The media has routinely celebrated and trashed the Budget (usually, both of the above together, as is the annual tradition). The element for infrastructure that needs to be viewed with interest, both with spotlights on as well as through a magnifying lens, is not so much the step towards easing foreign investor sentiment, but the proposal to establish a road regulator to assuage the domestic investor's scepticism.
Examine the circumstances for this ointment-proposal. It comes after a year of diminished activities (stemming, surely, from diminishing returns) in the sector, as two of the biggest players-GMR and GVK-walked out leaving NHAI looking vulnerable, and leaving a hole of Rs 12,700 crore. Against the targeted 7 km per day, construction was at 5.94 km per day-fairly acceptable, given the struggle the Authority has had in the past to keep pace with the target rate. A length of 1,605 km was completed (December figures).
Not all of this is unplanned: NHAI's primary objective this year has been to complete existing projects in public-private partnership (PPP), and award more projects under engineering, procurement and construction (EPC). As many as 86-nearly 59 per cent-of the planned 146 projects are stalled. This spelled trouble right away.
But it is in the awarding that the sector has taken a telling hit: Merely 837 km were awarded until January this year, as against more than 5,000 km in 2010-11 and nearly 6,500 km in 2011-12. With the Prime Minister's intervention, the establishment of the Cabinet Committee on Investments, and assurances about environmental clearances, such concerns should have eased. Why, then, has it only managed to let the growth slip further?
Banks have hitherto regarded the road sector-the second biggest infrastructure sector-as a cash cow after the power sector woes (where banks chose, or were "coaxed" by the government, to lend to loss-making segments). Now, banks are no longer gung ho about roads. Contractual and approval delays and disputes are considered the main culprit. Underestimation of timelines and cost escalations continue to plague the sector.

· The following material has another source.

First-principles data

Calculations on W on Mo's site at the stacking fault on (110) in MoSi2 in I4/mmm (with a shift of 1/4[1-11]) with DFT (r2SCAN) (remark: not checked against measurements) yield an E_seg at the site nearest the fault plane, negative for binding of 0.065 eV and a segregation energy at the lowest-energy site near the fault (negative = bound) of 0.001 eV. Calculations on the reaction Hf(NMe2)4 → HfC8H24N4(H)* (in which the surface's O-H bond parts, with what it took from the surface in brackets; Hf(NMe2)4 = tetrakis(dimethylamido)hafnium) at a full inhibitor layer of iodoethane (bound by EtI → C2H5* + I*; 1.7 per nm²) on amorphous HfO2 with 6.7×10¹⁴ OH/cm² (supercell area 1.19 nm², p_gas = 10 Pa) with transition-state theory on HSE06-D3(BJ)//r²SCAN+rVV10 (remark: not checked against measurements; crowded by its periodic images; from a constrained structure, not a true saddle; one patch of a glass that a learned potential made; other bonds change too; the product can fall back, so it assumes a further step that takes 1 s; with estimated vibrations) yield a log10 of the net turnover frequency in s⁻¹ at 150 °C, neglecting competing reactions of 2.3, a log10 of the net turnover frequency in s⁻¹ at 250 °C, neglecting competing reactions of -2.1 and a log10 of the net turnover frequency in s⁻¹ at 350 °C, neglecting competing reactions of -5.1. With LAK on r²SCAN geometries, we obtain for F-43m 3C-SiC with 1.56% N occupancy of the C site (7.6×10²⁰ cm⁻³) (neutral dopants in a periodic supercell, undoped r2SCAN lattice parameters, without SOC) (remark: not checked against measurements) a ratio of doped to pristine band group velocity at the Fermi level, with supercell folding corrected for of 1, a spectral weight of the unfolded band at the Fermi surface of 96 %, a N contribution to the band at the Fermi level of 1.3 % and a band weight on replaced host atom (undoped, at FS) of 0.4 %. Calculations on a Mo atom (in C5MoO5; bonded to 3 C and 2 O, and to 3 Ir of the surface) of reacted Mo(CO)6 (split into C5MoO5 (on Ir and O) and CO (on Ir)) on Ir(111)-(2×2) with 0.25 ML of O in fcc sites (coverage 0.98 × 10¹⁴ cm⁻²) with r²SCAN on r²SCAN+rVV10 geometries (remark: other products may be lower) yield an atoms-in-molecules (AIM) charge on Mo in the ground state of 1.57 e, a QTAIM charge of Mo in the presence of the core hole, including the hole's charge of 1.17 e and a ΔN_Bader of the adsorbate (core-hole state minus ground state, overestimates charge transfer) of 1.10.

So the real problem is perception of the sector by the various stakeholders as less viable than projected. And NHAI has swung into action. First, GMR exited the hyped Kishangarh-Udaipur-Ahmedabad project, followed by GVK from a Madhya Pradesh project, both citing environmental clearance delays. GMR and NHAI are now locked in a court dispute, but GMR has now asked NHAI whether it is possible to restructure the premium of Rs 636 crore in a way as to keep the amount lower in the initial years and compensate later. NHAI has now proposed to compensate for delays in PPP projects beyond a contractor's control, such as clearances. Although such compensations are common in EPC projects both awarded by public and private sectors, it is a first for a PPP project, and evidences the seriousness with which the government needs to bend over backwards, and so may win the Prime Minister's favour.
Our country's infrastructure has chosen to learn from experience, and NHA's latest aggressive solution to woo back contractors-and investors-is no different. In the shape of things to come is the welcome and increasing-if reluctant-realisation of government agency as partner, not boss.
We have seen that to convert intention to execution is where we are falling short and the budget does not create any accountability benchmark. There is a great need for "an accountability bill" which would put the onus on project owners to be accountable along with all such departments that are to serve the fulfilment of the project. The devil lies in execution and the rest is just text. So let's cut the text and ask for delivery.